Maybe it’s for that reason that I am inclined to dismiss the various slip ups that both Biden and Trump have been making. The stuff that amounts to a slip of the tongue or a momentary brain fart—mixing up the leaders of Egypt and Mexico, for example—does not concern me. But there is a second category of mistake here that is far more serious. In 2022 George Will noticed something in the Washington Post:
“Meeting recently with some progressive activists, Biden said his $426 billion student loan forgiveness was accomplished by ‘a law’ that he had ‘just signed’: ‘I got it passed by a vote or two.’ No. He. Did. Not.”
When I read Will’s account I thought to myself “Huh. That’s a little concerning.” Mixing up a law passed by Congress with an executive order is one thing but what really bothered me was the strange specificity: “I got it passed by a vote or two.” As Will put it:
“Biden was not merely again embellishing his achievements. This is not just another of his verbal fender benders. There is no less-than-dismaying explanation for his complete confusion. What vote? Who voted?”
Now the Hur report arrives. The Democrats are understandably circling the wagons (around a turnip, as one wag on Twitter put it). But while they are more than willing to decry Hur as politically biased there is a strange refusal to actually refute his charges, and those charges are far closer to what Will noticed than confusing Angela Merkel with her predecessor.
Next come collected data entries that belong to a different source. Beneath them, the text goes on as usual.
DFT results

The point defect Te_Sb in In2PSb (P3m1, trigonal) ((0001)-oriented, in-plane biaxial strain of +0.5%, 1 of 9 sites doped) was studied in DFT-LDA, where its density of states within about 0.4 eV of the Fermi energy equals 0.112 states/eV per atom.

N substituting for C in MgCNi3 (R-3m) (1 in 7) was studied in r2SCAN meta-GGA (remark: doubtful), where its density of states within about 0.4 eV of the Fermi energy equals 0.635 states/eV per atom.

La4Se3S (Pm-3m) was studied in r2SCAN meta-GGA, where its density of states within about 0.4 eV of the Fermi energy equals 0.584 states/eV per atom.

Within r2SCAN+D3(BJ), In2Sb2SeTe5 (Cm, monoclinic) (remark: doubtful) is found to have a density of states within about 0.4 eV of the Fermi energy of 0.206 states/eV per atom.

The point defect Br_Se (site 1 of 4) in TaNbS2Se2 (P3m1, trigonal) (25% Br doping) was studied in DFT (PBEsol) (remark: doubtful), where its density of states within about 0.4 eV of the Fermi energy equals 0.553 states/eV per atom.

Within DFT (PBE), the point defect Sb_Ge (site 1 of 5) in SnGe (Cm, monoclinic) (1/15 substitution) is found to have a density of states within about 0.4 eV of the Fermi energy of 0.202 states/eV per atom.

Within DFT-LDA, the neutral point defect V_Te in Ni2SbTe2 (P63/mmc, hexagonal) (periodic cell with 30 atoms) is found to have a density of states within about 0.4 eV of the Fermi energy of 0.580 states/eV per atom.

Substitutional vanadium in hexagonal close-packed Ti (1/36 substitution) was studied in r2SCAN meta-GGA, where its density of states within about 0.4 eV of the Fermi energy equals 1.104 states/eV per atom.

Within DFT (PBEsol), LaRu3Si2 (P6/mmm, hexagonal) is found to have a density of states within about 0.4 eV of the Fermi energy of 0.841 states/eV per atom.

NiAs-type ZrTe was studied in DFT (PBE), where its density of states within about 0.4 eV of the Fermi energy equals 0.456 states/eV per atom.

Within DFT-LDA, ScNi6C2TeS (Pm) is found to have a density of states within about 0.4 eV of the Fermi energy of 0.529 states/eV per atom.

Within GFN1-xTB (tight binding), the neutral point defect V_Se in NbWS2Se2 (P-6m2, hexagonal) (periodic cell with 24 atoms) (remark: doubtful: it relaxed to a cell whose proportions differ from the given one's by over 8%) is found to have a density of states within about 0.4 eV of the Fermi energy of 0.556 states/eV per atom.

Within WC, a neutral Sn-on-Mg antisite in Mg3Sn (Pm-3m) (32-atom cell) (remark: doubtful) is found to have a density of states within about 0.4 eV of the Fermi energy of 0.403 states/eV per atom.

Within GFN1-xTB (tight binding), LiTi2O4 (I41/amd, tetragonal) is found to have a density of states within about 0.4 eV of the Fermi energy of 0.502 states/eV per atom.

Zr2BC (R-3m, rhombohedral) was studied in PW91, where its density of states within about 0.4 eV of the Fermi energy equals 0.392 states/eV per atom.

Within DFT (PBEsol), MoRe3S4Te4 (R3m, rhombohedral) (remark: doubtful) is found to have a density of states within about 0.4 eV of the Fermi energy of 0.251 states/eV per atom.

“[Biden forgot] on the first day of the interview when his term ended ('if it was 2013 — when did I stop being Vice President?'), and forgetting on the second day of the interview when his term began ('in 2009, am I still Vice President?')."
To be clear I couldn’t care less about whether Biden can remember when his son died. I certainly have no idea. But I was pretty sure that I remembered when Obama was elected. Reading Biden’s response filled me with a strange and uncomfortable sensation of uncertainty, to the point that I had to run out to Google to actually double check. For the record he served from 2009 to 2017, meaning that Biden was asking whether or not he was still in office for his first year after winning the 2008 elections.
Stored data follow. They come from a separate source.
DFT results

Compound  Theory  Remark  Result
film of Bi₂Al₄O₉ (001) on LaAsTe (001)  r2SCAN+rVV10 with HSE06 band edges  -  VBO (Bi₂Al₄O₉ − LaAsTe) -2.61 eV; CBO (Bi₂Al₄O₉ − LaAsTe) 0.80 eV
I-42d CuPN2(100) on P63/mmc Na3Sb(0001)  r2SCAN+rVV10 with HSE06 band edges  -  VBO (CuPN₂ − Na₃Sb) -0.73 eV; CBO (CuPN₂ − Na₃Sb) 1.67 eV
film of ZnSiAs₂ (110) on CuInS₂ (110)  r2SCAN+rVV10 with HSE06 band edges  not checked against measurements  VBO (ZnSiAs₂ − CuInS₂) 0.52 eV; CBO (ZnSiAs₂ − CuInS₂) 1.02 eV
R3m GeTe(11-20) on I4/mmm Ba2SnO4(001)  r2SCAN+rVV10 with HSE06 band edges  -  VBO (GeTe − Ba₂SnO₄) 2.91 eV; CBO (GeTe − Ba₂SnO₄) -0.80 eV
film of ZnSnAs₂ (110) on AlAs (110)  HSE06 hybrid DFT  not checked against measurements  VBO (ZnSnAs₂ − AlAs) 0.62 eV; CBO (ZnSnAs₂ − AlAs) -0.70 eV
film of BaTe (100) on AgTaF₆ (001)  r2SCAN+rVV10 with HSE06 band edges  -  VBO (BaTe − AgTaF₆) 3.57 eV; CBO (BaTe − AgTaF₆) 0.41 eV
film of InGaAs₂ (001) [zincblende (100)] on CdGeAs₂ (100), lattice match 4  HSE06 hybrid DFT  not checked against measurements  VBO (InGaAs₂ − CdGeAs₂) -0.02 eV; CBO (InGaAs₂ − CdGeAs₂) 0.11 eV
film of cubic C (110) on NbFeSb (110)  r2SCAN+rVV10 with HSE06 band edges  -  VBO (C − NbFeSb) 0.45 eV; CBO (C − NbFeSb) 4.50 eV
Fm-3m BaS(100) on I4/mmm Ba2ZrO4(001)  r2SCAN+rVV10 with HSE06 band edges  -  VBO (BaS − Ba₂ZrO₄) 0.51 eV; CBO (BaS − Ba₂ZrO₄) -1.03 eV
film of CdGeAs₂ (110) on AlInP₂ (100) [zincblende (110)], lattice match 3  r2SCAN+rVV10 with dielectric-dependent hybrid r2SCAN band edges  this method missed its lab check  VBO (CdGeAs₂ − AlInP₂) 0.77 eV; CBO (CdGeAs₂ − AlInP₂) -1.14 eV
Fddd Sc2S3(001) on P-4m2 InGaSb2(100) [zincblende (110)]  r2SCAN+rVV10 with HSE06 band edges  -  VBO (Sc₂S₃ − InGaSb₂) -1.57 eV; CBO (Sc₂S₃ − InGaSb₂) 0.25 eV
film of K₂PtCl₄ (100) on Ag₂BaSnS₄ (010)  r2SCAN+rVV10 with HSE06 band edges  -  VBO (K₂PtCl₄ − Ag₂BaSnS₄) 0.01 eV; CBO (K₂PtCl₄ − Ag₂BaSnS₄) 1.76 eV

If you are gullible like me (or as I prefer to put it, “open minded”) and you have spent any time with people in the grips of senility or other mental illness you may be familiar with a certain feeling of unreality when people describe, with absolute certainty, events that never actually occurred. Those events may not even be outlandish or fantastic. They can be as mundane as a bill making its way through Congress to narrowly become a law, “by a vote or two”. What’s always bothered me, perhaps the most, is the wealth of supplied detail surrounding these imaginary events (“Karen visited yesterday and she told me…” when Karen lives thousands of miles away).
I am getting that vibe now with Biden. I suspect millions of Americans, who have had to struggle with the question of when to take the car keys away from Grandpa, are picking up on the same things. And I doubt that attacking the messenger is going to distract them.
Some final thoughts:
Hur is catching a lot of flak for including gratuitous detail in his report, but put yourself in his shoes. If you knew that the guy with his finger on the nuclear football was having problems remembering when he was Vice President do you have any duty to inform your fellow Americans?
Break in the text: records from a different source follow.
Crystal & Space group & Method & Magnetic moment per atom [μB/atom] \\
\hline
MoTiN2 & P3m1 & DFT-PBE & 0.05 \\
According to r²SCAN+U, AlMoF6 in C2/m has a crystallographic density D_x of 3.99 g/cm^3 and an energy relative to competing phases of 125 meV per atom.
According to HSE06 hybrid DFT, LiSnTeI in P3m1, #156 has a calculated band gap of 0.8 eV.
At the r2SCAN meta-GGA level, trichromium silicide (Cr3Si) in Pm-3n, #223 shows a shear modulus of 160 GPa and a modulus of elasticity of 352 GPa. Measurements on it find a shear modulus of 137 GPa and a Young's modulus of 351 GPa.
According to r2SCAN meta-GGA, MoOsIr in P2/m, #10 has a crystallographic density D_x of 18.28 g/cm^3, a cohesive energy (E_coh) of 7.17 eV/atom and an electronic DOS g(E_F) of 0.59 per eV per atom.
According to r2SCAN meta-GGA, Th2CoAuPb2 in I-42d, #122 has a formation energy per atom of -0.5 eV/atom.
According to r²SCAN+rVV10, Na2LiScBi2 in P-4m2, #115 has a net spin moment of 0.0 Bohr magnetons per atom.
At the GGA-PBE level, NbOsAs in Pnma, #62 shows a volume per atom of 16 A^3/atom.
According to an optimally tuned hybrid (PBE-based, with a spin-orbit correction), bismuth(III) chloride (BiCl3) in P21/c, #14 has a calculated lowest direct band gap minus fundamental band gap from the optimally tuned hybrid of 0.20 eV.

Simulation summary

| Formula | System | Method | Remark | Ionization potential [eV] |
|---|---|---|---|---|
| ordered InTe$_{0.5}$Se$_{0.5}$ | nanosheet | PBE+D3(BJ) | doubtful | 5.31 |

Computed values

## amorphous InGaZnO4 with 6.9 OH/nm², reaction OH* + aniline → NHPh* + H2O, 1.16 nm² supercell
r²SCAN+rVV10 results
remark: not checked against measurements; one patch of a glass that a learned potential made; the slab has a lower form
reaction energy before product desorption, relative to the separated reactants: -0.86 eV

Simulation summary

Formula	Space group	System	measured	Functional	Remark	Result
tetragonal manganese selenide	P4/nmm, tetragonal	-	MnSe (NaCl type, Fm-3m): band gap 2.5 eV	DFT-HSE06	-	theoretical largest Eg near the Fermi energy 2.680 eV; theoretical energy gap between occupied and unoccupied states 2.680 eV; highest spin magnetic moment among all atomic sites 4.379 Bohr magnetons
chalcopyrite silver aluminum telluride	-	Fe dopant on an Al site (Fe(Al)), 1/8 substitution	undoped AgAlTe2 (chalcopyrite, I-42d): band gap 2.2 eV	DFT-HSE06	doubtful	theoretical largest Eg near the Fermi energy 1.113 eV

It’s unfortunate that an Asian American like Hur allowed himself to become the instrument of white supremacy.
Republicans and Trump supporters are the population least likely to be impressed by the new information, other than to the extent of being able to claim “I told you so”. The people most likely to be upset by charges of senility on Biden’s part are the “Genocide Joe” crowd. It certainly puts a new light on 30,000 dead civilians in Gaza.